The BFS approach is intuitive: it literally scans each level left to right and picks the last one. It handles all cases naturally, including when the rightmost visible node comes from the left subtree at a deeper level.

DFS with right subtree visited before left. Maintain a result list. At each node, if the current depth equals the length of the result list, this is the first node we have seen at this depth — it must be the rightmost. Append its value.

The recursion visits root (depth 0), right subtree (depth 1), then left subtree (depth 1). Since right is visited first, the first node at any new depth is always the rightmost. Left subtree nodes at the same depth are ignored because the result already has an entry.

This approach uses the recursion stack (O(H) space) and is slightly more elegant than BFS. It naturally handles the case where a left subtree extends deeper than the right — those deeper left nodes are visible since no right node exists at that depth.

Consider tree: 1 (left: 2 with right child 5, right: 3 with right child 4). BFS: Level 0: [1]. Last = 1. result = [1]. Level 1: [2, 3]. Last = 3. result = [1, 3]. Level 2: [5, 4]. Last = 4. result = [1, 3, 4].

DFS right-first: visit 1 (depth 0, result.len=0 → add 1). Visit 3 (depth 1, result.len=1 → add 3). Visit 4 (depth 2, result.len=2 → add 4). Visit null. Back to 1, visit 2 (depth 1, result.len=3 > 1 → skip). Visit 5 (depth 2, result.len=3 > 2 → skip). Result: [1, 3, 4].

Now consider tree: 1 (left: 2 with left child 4, right: 3). Level 0: 1. Level 1: 3 (rightmost). Level 2: 4 (only node at this depth, visible from right even though it is a left child).
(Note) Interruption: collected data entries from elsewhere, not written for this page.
Calculated properties

a-SiO2 (4.1 OH/nm²), tetrakis(dimethylamido)hafnium adsorbed on a full inhibitor layer of trimethoxy(propyl)silane (bound by Si(nPr)(OMe)3 + H* → SiC5H13O2* + CH4O; 2.8 per nm²), less one molecule per cell,, 1.45 nm² cell
functional: r2SCAN+rVV10
remark: not checked against measurements; one patch of a glass that a learned potential made; the slab has a lower form
molecular ΔE_ads (negative for binding): -0.89 eV

Al3Sc (Pm-3m), free-standing 0.65 nm diameter [100] nanowire, 8 atoms per repeat, as Al6Sc2
functional: r2SCAN
remark: not checked against measurements
energy ΔE above the bulk crystalline phase (T = 0 K): 1.128 eV per atom
energy relative to bulk, normalised to the nominal surface area (T = 0 K): 1.73 J m⁻²

restructured hydroxylated hexagonal La2O3(0001) carrying OH, following ligand exchange of 5.0 OH nm⁻² for Br, removal of one surface atom as LaBr3(g), 1.20 nm² cell
functional: HSE06//r2SCAN+rVV10
remark: not checked against measurements; a rebuilt layer, which a real surface needn't reach; an upper bound
energy cost of removal at the easiest site found, with any ligands abstracted from the surface: 4.59 eV

Sr/Si co-substituted wurtzite AlN with cation-site fractions of 8.33% Sr and 8.33% Si, stress-free, one quasi-random Al40Sr4Si4N48 cell
functional: HSE06
open-circuit LA velocity along c, v_L^D: 10.03 km s⁻¹

monoclinic HfO2 (P21/c, no. 14), carbon-for-oxygen substitution (C_O), in its lowest form at each charge
functional: HSE06
remark: not checked against measurements
charge-state +3 relaxation volume, Fermi level pinned to the valence band edge: -0.1 Å^3
relaxation volume in charge state +3 with the Fermi level at the conduction band minimum: 0.1 Å^3

gaseous WCl2Br, name: bromodichlorotungsten
functional: ωB97M-V without VV10//ωB97X-D3(BJ)
electric dipole moment: 0.13 D

O vacancy near the amorphous ZrO2/amorphous Al2O3 interface, 0.5 Å into the amorphous Al2O3 from interface 2, at a site bonded to 2 Al + 1 Zr
functional: TASK
remark: one site in one model; a nearby site is lower; a lower state of another sort isn't counted; a lower structure may be missing; the same calculation in HSE06 missed its lab check
+2/+1 trap level above the valence band edge of amorphous ZrO2: 2.78 eV

4H-SiC (P63mc), C on Si's site next to C on Si's site, 4H polytype, charge +2, C1 symmetry, atom: the defect's C with the shorter distance to its nearest C, with 4 C as neighbours
functional: r2SCAN
remark: the structure may be metastable in r2SCAN; the structure changed as it relaxed; further local modes may be missing
Einstein frequency along the stiffest axis (all other atoms fixed): 869 cm⁻¹
second-highest vibrational wavenumber from the single-atom partial Hessian (all other atoms frozen): 728 cm⁻¹
Einstein wavenumber along the softest principal axis (all other atoms fixed): 473 cm⁻¹

amorphous In-Ga-Zn oxide (In:Ga:Zn = 1:3:2), Zn atom (bonded to 5 O; to 4 O without the defect; 3.91 Å from the defect) at an O vacancy (charge 0; the missing O was bonded to 1 In, 1 Ga and 1 Zn; nearest metals Zn at 1.5 Å, Ga at 1.6 Å, In at 2.5 Å, Ga at 3.1 Å and Ga at 3.1 Å)
functional: r2SCAN
remark: not checked against measurements; a learned potential made the glass; with the core hole its sign may differ
initial-state chemical shift of the Zn 1s binding energy from its mean in the defect-free film: -0.33 eV
ΔE_B(Zn 1s, initial state) with respect to the same site in the defect-free cell: -0.04 eV

non-crystalline Na2Si2O5, reaction Si-O + H2O → Si-OH + H-O of one molecule with one Si-O bond, at one 1.58 Å bond picked as typical, with the attacked Si bonded to 4 O, and the leaving O to 1 Si and 3 Na at angles of 92°, 108° and 132° to the bond
functional: rev-vdW-DF2 on r2SCAN+rVV10 geometries
remark: barely checked against measurements; a learned potential made the glass; other bonds change too; probably about 0.2 eV too low, to judge by coupled cluster on molecules; the search is unsure in glasses with a metal; includes the molecule's move from another atom, where it may react more easily; the attacked bond doesn't fully break
ΔE‡ relative to the molecule's lowest minimum beside the bond: 0.75 eV

Cu (Fm-3m, no. 225), pair of substitutional F and S atoms on the Cu sublattice, 108-site supercell
functional: RPBE on rescaled r2SCAN geometries
remark: the same calculation in r2SCAN missed its lab check on indium's pairs in Cu and Ag; the two sharing one site, which wasn't tried, may be lower
binding energy (most stable structure identified, positive for attraction and negative for repulsion): 0.388 eV

(0001) face of beta-Si3N4 carrying 6.0 NH2 sites and 6.0 NH sites per nm², band of the bend of NH bonded to Mo and N (mixed with the rock of NH2 bonded to N; the higher in wavenumber of 2 such; one mode per cell) at the reacting site after the step N-MoF5* + N2H4 → N-MoF4(NHNH2)* + HF (earlier: MoF6 binds at N-H and loses F as HF; one surface proton had also moved), 1.5 nm² cell
functional: PBEsol
remark: such values missed their lab check in r2SCAN+rVV10; the product may have lower forms
harmonic frequency: 1416 cm⁻¹

reaction PhEt* → cyclo[C(CHCH3)CHCHCHCHCH]* + H* on Mo(110), PhEt: ethylbenzene
functional: harmonic transition-state theory on rev-vdW-DF2
remark: this method missed its lab check on barriers
log10 of the forward rate coefficient in s⁻¹ at 200 °C: 11.7
log10 of the forward rate coefficient in s⁻¹ at 300 °C: 11.8
log10 of the forward rate coefficient in s⁻¹ at 400 °C: 12.0
common logarithm of the rate constant of the back reaction in s⁻¹ per site, at 300 °C and unit coverages: 5.4
log₁₀ of the surface reaction probability per collision from the gas phase at 300 °C: 0.0

reduced-density amorphous InGaZnO4 (ρ = 5.24 g cm⁻³), O atom (bonded to 1 Ga and 2 Zn; to 1 Ga and 3 Zn without the defect; 3.20 Å from the defect) at an O vacancy holding two H (charge 0; as two H on metals; the missing O was bonded to 2 Ga and 1 Zn; nearest metals Zn at 1.7 Å, Ga at 2.0 Å, Ga at 2.7 Å, Zn at 2.8 Å and Zn at 3.5 Å)
functional: r2SCAN
remark: not checked against measurements; a learned potential made the glass; includes a lasting rearrangement of the glass; with the core hole its sign may differ
initial-state chemical shift of the O 1s binding energy from its mean in the defect-free film: 0.18 eV
ΔE_B(O 1s, initial state) with respect to the same site in the defect-free cell: -0.22 eV

inward diffusion of H at the Rh(100) surface, 1.7 H atoms/nm², from its most stable site up to 2.15 Å deep to that 2.15 to 4.3 Å deep, no tunneling
functional: RPBE + harmonic transition-state theory on rescaled rev-vdW-DF2 geometries and vibrations
base-10 logarithm of the rate constant in s⁻¹ at 200 °C: 8.2
base-10 logarithm of the rate constant in s⁻¹ at 300 °C: 9.0
base-10 logarithm of the rate constant in s⁻¹ at 400 °C: 9.6

bare (010) surface of NiSi (space group Pnma, b < a and b < c), Al atom (in C3H10AlN; bonded to H and N, and to Ni and Si of the surface) of reacted AlH3(NMe3) (split into C3H11AlN (on Ni and Si) and H (on Si)), coverage 0.89 per nm²
functional: PBEsol ΔSCF on r2SCAN+rVV10 geometries
remark: not checked against measurements; the thin slab distorts; the surface is metastable, as it has a lower form; other products may be lower
core-level Al 2p3/2 binding-energy shift (relative to Al bonded to 3 H and N in gaseous AlH3(NMe3), after adding the adsorbate-free surface's work function): -0.18 eV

Result: [1, 3, 4]. DFS handles this because depth 2 has no right-side node, so 4 is recorded first.

Python BFS: from collections import deque. result = []. If not root: return []. queue = deque([root]). While queue: level_size = len(queue). For i in range(level_size): node = queue.popleft(). If i == level_size-1: result.append(node.val). If node.left: queue.append(node.left). If node.right: queue.append(node.right). Return result.

Python DFS: result = []. def dfs(node, depth): if not node: return. If depth == len(result): result.append(node.val). dfs(node.right, depth+1). dfs(node.left, depth+1). dfs(root, 0). Return result.
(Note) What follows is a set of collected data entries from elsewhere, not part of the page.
Simulation summary

Q: What does hybrid DFT (HSE06) give for Cs<sub>2</sub>LaNaP<sub>2</sub> (P4<sub>2</sub>/nmc, no. 137)?
A: The computed band gap E<sub>g</sub> is 2.10 eV.

Q: What does DFT (PBE) give for Sr2ZnBi2 (Ibam)?
A: The V/N is 34.4 Å^3/atom.

Q: What does DFT (PBEsol) give for AgCrO<sub>2</sub> (C2/m, no. 12)?
A: The E<sub>form</sub> is -1.35 eV/atom.

Task: estimate the r2SCAN+U result for LiNiO<sub>6</sub>Pt<sub>2</sub> (C2/m, no. 12).
Answer: V/N 11.5 Å^3/atom

Task: estimate the DFT (r2SCAN) result for AsAuBa<sub>2</sub> (Amm2, no. 38).
Answer: E<sub>form</sub> -1.08 eV/atom

Q: What does DFT (r2SCAN) give for WMnFeB2 (Imm2)?
A: The V/N is 9.8 Å^3/atom.

Q: What does DFT (r2SCAN) give for EuSbO2I (Cmcm)?
A: The net spin moment is 1.40 μ_B/atom.

Q: What does r2SCAN+rVV10 give for Cs2AgF4 (Cmce)?
A: The crystallographic density D<sub>x</sub> is 5.17 g cm⁻³, the E<sub>compound</sub> − E<sub>competing</sub> phases is -5 meV per atom and the energy of cohesion is 3.55 eV/atom.

Q: What does r2SCAN+rVV10 give for CuMn<sub>3</sub>RbTe<sub>4</sub> (Imm2, no. 44)?
A: The E<sub>form</sub> is -0.59 eV/atom.

Task: estimate the DFT (r2SCAN) result for Be<sub>3</sub>Ge<sub>4</sub>Sc<sub>4</sub> (R3m, no. 160).
Answer: energy of cohesion 4.56 eV/atom and density of states at the Fermi energy 0.417 per eV per atom

Q: What does DFT (r2SCAN) give for HfNi<sub>4</sub>Si<sub>2</sub> (P4<sub>2</sub>/mnm, no. 136)?
A: The V/N is 12.3 Å^3/atom.

Q: What does r2SCAN+rVV10 give for Ag<sub>3</sub>CsS<sub>4</sub>Ti (P-43m, no. 215)?
A: The net spin moment is 0.00 μ_B/atom.

Q: What does DFT (r2SCAN) give for InPt (P6<sub>3</sub>/mmc, no. 194)?
A: The crystallographic density D<sub>x</sub> is 12.66 g cm⁻³, the E<sub>compound</sub> − E<sub>competing</sub> phases is -34 meV per atom, the energy of cohesion is 4.67 eV/atom and the density of states at the Fermi energy is 0.30 per eV per atom.

Q: What does DFT (r2SCAN) give for TiV2B2C (Cmmm)?
A: The crystallographic density D<sub>x</sub> is 5.38 g cm⁻³, the E<sub>compound</sub> − E<sub>competing</sub> phases is 29 meV per atom, the energy of cohesion is 6.58 eV/atom and the density of states at the Fermi energy is 0.40 per eV per atom.

Task: estimate the G0W0 with spin-orbit coupling result for double perovskite BiCs<sub>2</sub>F<sub>6</sub>K.
Answer: computed band gap E<sub>g</sub> 7.27 eV

Q: What does DFT (r2SCAN) give for Rb2BaSn6 (P-31m)?
A: The E<sub>form</sub> is -0.36 eV/atom.

Task: estimate the r2SCANh result for β-GaLiO<sub>2</sub>.
Answer: computed lowest direct bandgap 4.90 eV, crystallographic density D<sub>x</sub> 4.24 g cm⁻³ and E<sub>compound</sub> − E<sub>competing</sub> phases -87 meV per atom
Experimentally, it has a band gap of 5.2 eV and a density of 4.187 g/cm³ (orthorhombic, point group mm2, single crystal).

Q: What does hybrid DFT (HSE06) give for I<sub>4</sub>SiSr<sub>4</sub> (C2/m, no. 12)?
A: The computed lowest direct bandgap is 1.03 eV.

Task: estimate the r2SCAN+U result for double perovskite Ca<sub>2</sub>FeO<sub>6</sub>Ta.
Answer: crystallographic density D<sub>x</sub> 5.86 g cm⁻³ and E<sub>compound</sub> − E<sub>competing</sub> phases -22 meV per atom

Q: What does r2SCAN+rVV10 give for Ba2InSbSe5 (Cmc21)?
A: The V/N is 29.9 Å^3/atom.
Measurements on it find a volume of 29.56 Å³/atom (153 K, diffraction).

Q: What does DFT (PBE) give for Rb2NaCoO4 (I-42m)?
A: The crystallographic density D<sub>x</sub> is 3.24 g cm⁻³ and the energy of cohesion is 3.64 eV/atom.

Q: What does DFT (r2SCAN) give for TaMnSi (P-62m)?
A: The crystallographic density D<sub>x</sub> is 10.40 g cm⁻³, the E<sub>compound</sub> − E<sub>competing</sub> phases is 24 meV per atom, the energy of cohesion is 5.84 eV/atom and the density of states at the Fermi energy is 0.50 per eV per atom.

Task: estimate the DFT (PBE) result for Cl<sub>6</sub>Cs<sub>2</sub>NaY (Fm-3m, no. 225).
Answer: E<sub>form</sub> -2.20 eV/atom
In the lab, Cl6Cs2NaY (Fm-3m) shows a formation enthalpy of -2400 kJ/mol (ideal cryolite (elpasolite), cubic, single crystal, 298 K, solution calorimetry with thermochemical cycle).

Q: What does DFT (r2SCAN) give for GaH<sub>4</sub>K (Cmcm, no. 63)?
A: The H Bader charge is -0.48 e.

Task: estimate the hybrid DFT (HSE06) result for FeLi<sub>2</sub>NiO<sub>4</sub> (P2/m, no. 10).
Answer: net spin moment 0.00 μ_B/atom

Task: estimate the r2SCAN+rVV10 result for K<sub>2</sub>O<sub>2</sub>Rh (Immm, no. 71).
Answer: crystallographic density D<sub>x</sub> 4.42 g cm⁻³, E<sub>compound</sub> − E<sub>competing</sub> phases 45 meV per atom, energy of cohesion 3.85 eV/atom and density of states at the Fermi energy 0.27 per eV per atom

Q: What does r2SCAN+rVV10 give for CsI<sub>3</sub>Sn (C2/m, no. 12)?
A: The crystallographic density D<sub>x</sub> is 4.51 g cm⁻³, the E<sub>compound</sub> − E<sub>competing</sub> phases is 59 meV per atom and the energy of cohesion is 2.73 eV/atom.

Q: What does DFT (PBE) give for Co<sub>4</sub>MnSc (F-43m, no. 216)?
A: The E<sub>form</sub> is -0.18 eV/atom.

Q: What does DFT (r2SCAN) give for MgSb<sub>2</sub>Sr (Imm2, no. 44)?
A: The crystallographic density D<sub>x</sub> is 4.86 g cm⁻³, the E<sub>compound</sub> − E<sub>competing</sub> phases is 25 meV per atom, the energy of cohesion is 3.02 eV/atom and the density of states at the Fermi energy is 0.047 per eV per atom.

Q: What does HSE06+D3 give for SnP2Se3S3 (R3)?
A: The V/N is 23.1 Å^3/atom.

Task: estimate the DFT (r2SCAN) result for KLiPt (P63/mmc).
Answer: E<sub>form</sub> -0.12 eV/atom

Task: estimate the r2SCAN+U+rVV10 result for ClMn (R-3m, no. 166).
Answer: net spin moment 0.00 μ_B/atom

Java: same logic with Queue<TreeNode> for BFS or recursive method for DFS. The DFS version is particularly clean in Java — about 10 lines total.
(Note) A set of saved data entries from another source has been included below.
First-principles data

* L12 Fe3Ga, platinum-for-iron substitution (Pt_Fe), x_Pt = 8.33%: PBEsol+DMFT largest long-lived d-shell local moment in the paramagnetic state 1.931 μB, maximum short-time (τ = 0) d-shell moment 2.402 μB
* La4Au3Ag (space group Pm), cadmium-for-silver substitution (Cd_Ag), 1 out of 4: r²SCAN lattice constant a 5.974 Å, b-axis lattice constant 4.893 Å, lattice parameter c 7.661 Å, mean dopant-site bond length (CN = 9) 3.235 Å, ΔV/V (per-atom volumes) 0.523 %
* Ca2AsH (space group P4/nmm): LDA harmonic mean of the directional hole effective masses 0.494 m_e
* Ru2CoNiAl4 (space group I4/mmm): r²SCAN volume per atom 12 Å³/atom
* HfAgGe2 (space group P4/nmm): r²SCAN lattice constant a 3.844 Å, lattice parameter c 9.602 Å
* CaLi4AsP (space group P2/m): LMBJ (remark: doubtful) conduction-band effective mass 0.50 m_e
* K2ZrCl4Br2 (space group I4/m): MS2 (remark: doubtful: it includes the strain energy of another functional's geometry) formation energy -2.0 eV atom⁻¹
* BiTeO3I (space group P21/c), lead-for-bismuth substitution (Pb_Bi), 1 out of 4: r²SCAN+D3(BJ) theoretical maximum bandgap in the neighbourhood of the Fermi energy 2.451 eV, theoretical HOMO-LUMO gap 0.000 eV
* CdIn4Sb4Se (space group Cm): GGA-PBEsol lattice parameter c 18.65 Å, D_calc 5.638 g/cm3, average nearest-neighbour interatomic distance 2.761 Å, average distance d_avg from Cd to the 4 nearest atoms 2.767 Å
* Ti4CuSi4 (space group C2/m), neutral titanium self-interstitial (Ti_i), 27-atom supercell, elemental reference states: GGA-PBEsol E_f 2.6 eV
* TiAgCuAl (space group P4mm): EAM (force field) lowest ω_opt(Γ) (< 0 if imaginary) 106.5 cm^-1
* Mg2Zn4S3Se3 (space group Pm), neutral zinc self-interstitial (Zn_i), 24-atom supercell, elemental reference states: AM05 (remark: doubtful: it includes the strain energy of another functional's geometry) E_f 2.6 eV
* Sc8FeCu2(110) surface (space group C2/m), 4.5 Å slab: HSE (remark: doubtful: it includes the strain energy of another functional's geometry) surface energy per unit area 1.4 J m-2
* V4GaGeC2 (space group P-6m2): LDA theoretical E_gap 0.0 eV
* Rb4In2S5 (space group P-1), nitrogen-for-sulfur substitution (N_S) (site 3 of 5), x_N = 5%: r²SCAN+rVV10 theoretical maximum bandgap in the neighbourhood of the Fermi energy 1.432 eV, theoretical HOMO-LUMO gap 1.432 eV
* V3Cr2(001) surface (space group I4/mmm), 21.8 Å slab: GGA-PBEsol work function φ 4.1 eV
* Ga4PAsSb2 (space group R3m), neutral vacancy on the phosphorus sublattice (V_P), supercell of 32 atoms: GGA-PBEsol (remark: doubtful: a label or description may not fit the structure that was computed) DOS near E_F (about ±0.4 eV) 0.225 states/eV per atom
* ScGeO (space group P4/nmm), nitrogen-for-oxygen substitution (N_O), 1 out of 8: r²SCAN lattice constant a 3.721 Å, lattice parameter c 6.893 Å, mean dopant-site bond length (CN = 4) 2.044 Å, ΔV/V (per-atom volumes) 1.744 %
* BaSrPt2Ga2(11-20) surface (space group P-3m1), 8.7 Å slab: r²SCAN+SOC work function φ 3.1 eV
* BaBe2N2(101) surface (space group I4/mcm), 9.3 Å slab: PET-MAD-S 1.6 (machine-learned potential) surface energy per unit area 1.1 J m-2
* Cd2Zn3S2Te3 (space group R3m), (11-20) surface, 4.2 Å film: r²SCAN surface energy per unit area 0.2 J m-2
* WMo2O6 (space group P42/mnm), (001) surface, 12.1 Å film: GGA-PBEsol DOS near E_F (about ±0.2 eV) 0.399 states/eV per atom
* CuPtSb (space group F-43m), (110) surface, 6.4 Å film: r²SCAN+SOC work function φ 4.8 eV
* L12 TiRh3, rhenium-for-titanium substitution (Re_Ti), x_Re = 25%: GGA-PBEsol DOS near E_F (about ±0.4 eV) 0.682 states/eV per atom
* Ta2Pt2SiGe (space group Pmn21): r²SCAN DOS near E_F (about ±0.4 eV) 0.494 states/eV per atom, ΔH_mix relative to TaPtSi (Pnma) and TaPtGe (Pnma) 2.630 meV/atom
* Ag15InSn4 (space group P4/mmm), neutral indium self-interstitial (In_i), 40-atom supercell, elemental reference states: SevenNet-l3i5 (machine-learned potential) (remark: doubtful: the cell, or its vacuum, may be too small for this result) E_f 1.8 eV
* NbSi3C4 (space group Pm), neutral carbon-on-silicon antisite (C_Si) (site 1 of 6), 32-atom supercell, elemental reference states: HSE (remark: doubtful: it includes the strain energy of another functional's geometry) E_f 5.1 eV
* LaHfAu2Ga2 (space group Amm2), neutral vacancy on the gold sublattice (V_Au), 24-atom supercell, elemental reference states: PET-OMAD-S (machine-learned potential) E_f 2.4 eV
* NaBH3(110) surface (space group P-1), 11.2 Å slab: GGA-PBEsol E_vac − E_VBM 5.1 eV
* Mg4Y5Ag (space group P4/mmm), neutral vacancy on the yttrium sublattice (V_Y) (site 2 of 3), supercell of 40 atoms: mBEEF DOS near E_F (about ±0.4 eV) 0.913 states/eV per atom
* BeZn2Hg2Te5 (space group Pm): r²SCAN (remark: doubtful: two programs disagree under PBEsol) 589 nm extinction coefficient 0.525
* Fe2PtNi (space group I-4m2): PET-OMat-S (machine-learned potential) lowest ω_opt(Γ) (< 0 if imaginary) 148.6 cm^-1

Time complexity is O(n) for both approaches. Every node is visited exactly once. BFS processes each node during its level scan. DFS visits each node once during recursion.

Space complexity: BFS uses O(w) where w is the maximum width of the tree (the largest level). In the worst case (complete binary tree), w = n/2 = O(n). DFS uses O(H) for the recursion stack where H is the tree height. In the worst case (skewed tree), H = n.

Both are O(n) in the worst case. For balanced trees, BFS uses O(n/2) = O(n) (wide levels) while DFS uses O(log n) (short recursion). DFS is slightly better for balanced trees.

Binary Tree Level Order Traversal (LeetCode 102) returns all nodes at each level. Right Side View is a special case: only the last node per level. If you can solve 102, solving 199 is trivial — just take the last element of each level list.

Kth Smallest Element in a BST (LeetCode 230) uses inorder traversal (a different traversal order) to find order statistics. Together with Right Side View (level-order), these cover the two most common tree traversal patterns.

Populating Next Right Pointers (LeetCode 116) also uses level-order traversal to connect nodes at the same level. The BFS level-processing pattern is identical. Mastering one transfers to all of them.